_Task to carry out_
Take the entries below and print, exactly, the stretch from the line containing "O 2.235 3.307 19.271" through the line containing "O 9.657 1.692 20.627", both included.

** Opening Dataset records block **

O -0.006 -1.319 -1.618
Zr -3.485 -6.783 -1.545
O 1.36 -10.364 -0.013
O -1.328 -10.318 -0.014
H -4.886 -7.228 -0.014
O -2.046 -7.008 -0.013
Hf -0.019 -6.878 -0.014
Hf 6.739 -6.878 -0.014
O 2.065 -6.846 -0.014
O 4.759 -6.848 -0.013
Hf -3.451 -3.737 -0.013
O -1.349 -3.498 -0.015
O 1.337 -3.43 -0.013
Hf 3.423 -3.43 -0.014

A periodic cell (HHf12O47Zr12, charge -1, atomic moments summing to 1.4 μB), relaxed in r2SCAN:
72
Lattice="6.855 -6.8707 0 -6.855 -6.8707 0 0 0 -9.7154" pbc="T T T"
Zr -3.494 -6.854 -8.227
O 0.04 -12.422 -8.132
Zr 0.013 -10.294 -8.108
O -3.416 -9.001 -8.092
O 3.426 -8.979 -8.137
O 0.047 -8.197 -8.109
Zr 3.372 -6.876 -8.088
O 0.035 -5.538 -8.1
O 3.432 -4.759 -8.115
Zr 0.008 -3.441 -8.109
O 0.014 -1.316 -8.13
O -3.381 -4.73 -8.039
Hf -3.417 -10.289 -6.496
O -1.328 -10.318 -6.499
O 1.355 -10.298 -6.484
Hf 3.441 -10.269 -6.492
Hf -6.822 -6.871 -6.489
O -4.792 -6.87 -6.457
O -2.072 -6.876 -6.508
Hf -0.045 -6.871 -6.491
O 2.078 -6.867 -6.467
O 4.78 -6.865 -6.513
O -1.326 -3.397 -6.492
O 1.355 -3.43 -6.487
O -0.021 -12.415 -4.871
Zr 0.007 -10.305 -4.871
O -3.406 -8.984 -4.871
O 3.449 -8.951 -4.871
O -0.01 -8.198 -4.87
Zr -3.398 -6.846 -4.874
Zr 3.462 -6.844 -4.871
O -0.014 -5.539 -4.871
O 3.448 -4.752 -4.871
O -3.404 -4.729 -4.872
Zr 0.01 -3.431 -4.871
O -0.013 -1.319 -4.871
O 1.354 -10.3 -3.258
Hf 3.442 -10.27 -3.251
Hf -6.822 -6.871 -3.254
O -4.792 -6.87 -3.284
Hf -0.045 -6.87 -3.252
O 2.078 -6.867 -3.275
O -1.326 -3.399 -3.25
O 1.355 -3.428 -3.255
Hf -3.417 -10.29 -3.247
O -1.329 -10.318 -3.243
O -2.073 -6.876 -3.235
O 4.78 -6.867 -3.229
Zr 3.372 -6.876 -1.654
O -3.381 -4.73 -1.704
O 0.038 -12.422 -1.61
Zr 0.013 -10.294 -1.634
O -3.417 -9.001 -1.65
O 3.425 -8.979 -1.607
O 0.046 -8.197 -1.633
O 0.036 -5.538 -1.642
O 3.431 -4.759 -1.628
Zr 0.009 -3.44 -1.633
O 0.012 -1.316 -1.613
Zr -3.492 -6.854 -1.521
Hf -3.424 -10.275 -0.014
O -1.33 -10.297 -0.013
O 1.36 -10.338 -0.014
H -4.908 -7.033 -0.016
O -1.991 -6.862 -0.013
Hf 0.003 -6.863 -0.014
O 2.088 -6.852 -0.013
O 4.738 -6.858 -0.013
Hf 6.717 -6.868 -0.013
Hf -3.427 -3.537 -0.014
O -1.334 -3.458 -0.014
O 1.353 -3.421 -0.013

A periodic cell (HHf24O95Zr24, charge +1), relaxed in r2SCAN:
144
Lattice="-13.71 0 0 -6.855 -6.8707 9.7154 -6.855 6.8707 9.7154" pbc="T T T"
H -11.624 0.001 0
O -8.978 0 0
Hf -6.855 0.001 0
O -4.785 0.001 0
O -2.095 0 0
Hf -0.109 0 0
Zr -3.457 0 1.638
Zr -10.183 0 1.708
O -15.777 0 3.221
Hf -13.69 0 3.236
O -11.607 0.001 3.236
Hf -6.819 0 3.249
O -8.92 0 3.262
O -4.763 0.001 3.251
Zr -13.711 -3.434 4.859
Zr -6.856 -3.436 4.857
O -17.13 -2.112 4.862
O -10.281 -2.109 4.862
O -13.698 -1.319 4.854
O -6.85 -1.322 4.859
Zr -17.106 0 4.869
Zr -10.304 0 4.9
O -13.698 1.32 4.854
O -6.851 1.323 4.859
O -17.13 2.113 4.861
O -10.28 2.11 4.862
Zr -13.711 3.435 4.859
Hf -17.139 -3.434 6.473
O -15.057 -3.442 6.479
O -12.362 -3.439 6.477
Hf -10.279 -3.437 6.479
O -8.197 -3.446 6.482
O -5.507 -3.436 6.475
O -15.783 0 6.482
Hf -13.71 0 6.48
O -11.626 0.001 6.493
O -8.933 0 6.481
Hf -6.845 0.001 6.477
O -4.762 0.001 6.472
Hf -17.139 3.434 6.473
O -15.057 3.443 6.48
O -12.362 3.44 6.478
Hf -10.279 3.438 6.479
O -8.197 3.447 6.482
O -5.507 3.436 6.475
O -13.722 -5.554 8.094
O -6.81 -5.556 8.121
O -17.157 -4.779 8.107
O -10.284 -4.764 8.098
Zr -13.707 -3.432 8.097
Zr -6.847 -3.428 8.098
O -17.132 -2.117 8.094
O -10.277 -2.113 8.097
O -13.707 -1.323 8.096
O -6.848 -1.322 8.096
Zr -17.136 0 8.101
Zr -10.27 0.001 8.112
O -13.708 1.324 8.096
O -6.849 1.322 8.096
O -17.131 2.118 8.094
O -10.276 2.114 8.097
Zr -13.707 3.433 8.097
Zr -6.847 3.429 8.098
O -17.158 4.779 8.107
O -10.284 4.764 8.098
O -13.722 5.555 8.094
O -6.811 5.557 8.121
O -19.214 -3.421 9.716
Hf -17.135 -3.431 9.716
O -15.056 -3.443 9.716
O -12.362 -3.441 9.716
Hf -10.281 -3.435 9.716
O -8.197 -3.45 9.716
Hf -20.554 0 9.716
O -18.477 0.001 9.716
O -15.789 0 9.716
Hf -13.708 0.001 9.716
O -11.624 0.001 9.716
O -8.925 0 9.716
O -19.214 3.422 9.716
Hf -17.135 3.431 9.716
O -15.056 3.445 9.716
O -12.362 3.442 9.716
Hf -10.281 3.436 9.716
O -8.197 3.451 9.716
O -20.521 -5.556 11.311
O -13.722 -5.554 11.338
O -17.157 -4.778 11.324
O -10.284 -4.764 11.334
Zr -20.557 -3.427 11.334
Zr -13.707 -3.432 11.334
O -17.132 -2.117 11.337
O -10.277 -2.113 11.334
O -20.558 -1.322 11.335
O -13.707 -1.323 11.335
Zr -17.136 0 11.331
Zr -10.269 0 11.319
O -20.559 1.322 11.335
O -13.708 1.323 11.335
O -17.131 2.118 11.337
O -10.276 2.114 11.334
Zr -20.557 3.429 11.334
Zr -13.707 3.433 11.334
O -17.157 4.779 11.324
O -10.284 4.764 11.334
O -20.52 5.557 11.311
O -13.722 5.555 11.338
O -21.907 -3.446 12.949
O -15.783 0 12.949
O -11.626 0 12.938
O -21.907 3.447 12.949
O -19.217 -3.436 12.957
Hf -17.139 -3.434 12.958
O -15.057 -3.442 12.952
O -12.362 -3.439 12.954
Hf -10.279 -3.437 12.952
O -22.643 0 12.951
Hf -20.555 0 12.954
O -18.471 0.001 12.96
Hf -13.71 0 12.951
O -19.217 3.436 12.957
Hf -17.139 3.434 12.958
O -15.058 3.444 12.952
O -12.362 3.44 12.954
Hf -10.279 3.438 12.952
Zr -10.304 0 14.531
Zr -13.711 -3.434 14.572
O -17.13 -2.112 14.57
O -10.28 -2.109 14.57
O -20.56 -1.322 14.572
O -13.698 -1.319 14.578
Zr -17.105 0 14.563
O -20.561 1.323 14.572
O -13.698 1.32 14.578
O -17.129 2.113 14.57
O -10.28 2.11 14.57
O -22.63 0.001 16.17
Hf -20.529 0.001 16.183
O -18.473 0.001 16.18
O -15.777 0.001 16.21
Hf -13.69 0 16.195
O -11.607 0 16.195
Zr -23.892 0 17.723
Zr -17.167 0.001 17.794

A periodic cell (HHf24O95Zr24, charge -1, atomic moments summing to 1.4 μB), relaxed in r2SCAN:
144
Lattice="-13.71 0 0 -6.855 -6.8707 9.7154 -6.855 6.8707 9.7154" pbc="T T T"
Zr -10.36 0.008 1.484
Zr -3.487 0.002 1.645
O -15.796 0.007 3.221
Hf -13.697 -0.001 3.24
O -8.931 -0.005 3.209
Hf -6.899 0 3.229
O -11.658 -0.002 3.257
O -4.782 0.004 3.26
O -3.42 -2.101 4.839
Zr -10.267 0.009 4.789
O -3.421 2.112 4.85
Zr -13.709 -3.435 4.858
Zr -6.855 -3.435 4.856
O -10.274 -2.115 4.855
O -13.719 -1.323 4.852
O -6.862 -1.325 4.858
Zr -17.123 0.008 4.859
O -13.721 1.324 4.854
O -6.863 1.326 4.858
O -10.274 2.124 4.853
Zr -13.71 3.436 4.859
Zr -6.854 3.435 4.856
Hf -17.133 -3.405 6.484
O -15.048 -3.414 6.474
O -12.36 -3.428 6.473
Hf -10.281 -3.427 6.469
O -8.197 -3.443 6.484
O -5.51 -3.425 6.475
O -15.785 -0.004 6.483
Hf -13.695 -0.001 6.476
O -11.623 0.002 6.464
O -8.933 0.001 6.47
Hf -6.858 0 6.469
O -4.772 -0.002 6.475
Hf -17.134 3.434 6.488
O -15.05 3.43 6.478
O -12.361 3.427 6.472
Hf -10.28 3.432 6.471
O -8.197 3.439 6.482
O -5.51 3.432 6.476
O -17.117 -4.735 8.034
O -6.833 -5.553 8.12
O -13.674 -5.54 8.088
O -10.288 -4.755 8.096
Zr -13.71 -3.437 8.096
Zr -6.849 -3.43 8.094
O -17.137 -2.112 8.118
O -10.277 -2.112 8.096
O -13.701 -1.321 8.097
O -6.855 -1.324 8.097
Zr -17.136 -0.006 8.102
Zr -10.282 0.001 8.078
O -13.701 1.323 8.094
O -6.857 1.323 8.095
O -17.134 2.108 8.103
O -10.277 2.115 8.097
Zr -13.708 3.439 8.096
Zr -6.85 3.43 8.095
O -17.136 4.737 8.07
O -10.289 4.76 8.097
O -13.67 5.542 8.091
O -6.854 5.55 8.113
O -15.704 -6.866 9.715
Hf -13.708 -6.869 9.715

O 3.797 0.831 4.101
O 7.535 7.588 4.095
O 1.595 5.398 4.293
Hf 0.922 0.912 4.816
Hf 1.074 7.458 4.758
O 1.797 9.527 4.766
Hf 8.036 2.593 4.896
Hf 5.322 4.166 4.899
O 1.858 2.743 5.173
Hf 8.313 5.96 5.197
O 4.528 8.918 5.287
Hf 5.337 1.168 5.444
O 9.931 2.155 5.509
Hf 0.384 4.21 5.528
O 7.483 0.77 5.667
O 10.272 6.301 5.917
Hf 4.315 6.97 5.868
O 6.346 5.961 6.017
O 6.412 2.991 6.232
O 8.653 4.194 6.192
O 3.989 4.79 6.403
O 2.388 7.311 6.417
La 6.937 8.75 6.42
Hf 3.089 2.901 6.805
O 4.143 1.149 7.082
O 1.332 4.188 7.326
La 2.65 9.642 7.258
La 9.03 1.026 7.713
La 6.704 4.706 8.04
La 9.649 7.699 8.014
La 2.666 5.965 8.503
Cu 5.09 7.972 8.504
La 5.209 0.782 9.306
La 0.808 2.92 9.389
Cu 7.46 8.903 9.571
Cu 8.024 3.034 10.102
Cu 3.558 8.799 10.39
La 0.62 9.175 10.776
La 4.262 3.575 10.918
La 9.163 5.763 10.879
La 5.832 7.028 11.204
La 8.019 0.635 11.574
La 2.143 5.975 11.646
Cu 5.24 9.835 11.938
Cu 8.47 8.341 12.113
La 2.607 1.116 12.378
La 10.256 3.272 13.103
La 6.835 4.316 13.238
La 3.088 8.515 13.682
La 10.441 7.043 14.15
La 5.285 1.156 14.303
La 3.334 4.431 14.38
La 10.027 10.381 14.58
La 6.932 7.884 14.678
Cu 8.28 2.154 14.951
Cu 8.866 4.712 15.274
Cu 7.224 0.073 16.06
Cu 4.965 9.596 16.244
La 0.843 3.312 16.858
La 2.323 0.413 16.957
La 6.611 3.337 17.145
La 3.201 7.312 17.109
La 9.117 6.617 17.707
La 9.076 0.336 18.252
O 1.081 7.086 18.377
O 5.04 4.044 18.625
O 10.413 4.821 18.62
O 7.706 5.007 18.861
O 7.817 2.332 19.034
O 0.886 10.419 19.084
O 3.81 6.382 19.224
La 5.121 10.273 19.174
O 2.235 3.307 19.271
Hf 5.826 5.894 19.375
O 9.35 8.415 19.428
Hf 1.789 5.424 19.467
Hf 9.131 3.744 19.762
Hf 0.93 8.467 19.849
Hf 1.119 1.696 20.014
O 7.421 10.227 20.033
O 3.213 1.135 20.241
Hf 4.183 3.207 20.242
O 9.657 1.692 20.627
Hf 7.739 8.232 20.629
O 5.642 1.779 20.659
Hf 7.561 1.533 21.035
O 5.584 4.613 20.972
Hf 3.622 7.681 20.961
O 3.012 4.854 21.138
O 0.367 4.504 21.172
O 5.853 7.128 21.383
O 8.261 6.296 21.456
O 2.068 9.092 21.464
O 8.092 3.603 21.728
O 0.035 7.504 21.778
O 4.688 9.628 21.854
O 1.5 1.975 22.076
Hf 3.469 0.699 22.259
O 3.87 2.777 22.424
Hf 6.731 5.239 22.427
Hf 9.937 5.69 22.481
O 7.496 9.087 22.49
Hf 2.058 3.99 22.627
O 3.769 7.351 23.046
O 7.716 1.264 23.062
Hf 0.876 8.701 23.138
Hf 5.645 8.336 23.194
O 10.122 10.248 23.158
O 2.104 10.4 23.564
O 10.247 3.342 23.696
O 6.246 3.617 23.73
O 1.118 5.557 23.712
O 8.472 5.211 23.891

** Closing Dataset records block **

_Expected answer_
O 2.235 3.307 19.271
Hf 5.826 5.894 19.375
O 9.35 8.415 19.428
Hf 1.789 5.424 19.467
Hf 9.131 3.744 19.762
Hf 0.93 8.467 19.849
Hf 1.119 1.696 20.014
O 7.421 10.227 20.033
O 3.213 1.135 20.241
Hf 4.183 3.207 20.242
O 9.657 1.692 20.627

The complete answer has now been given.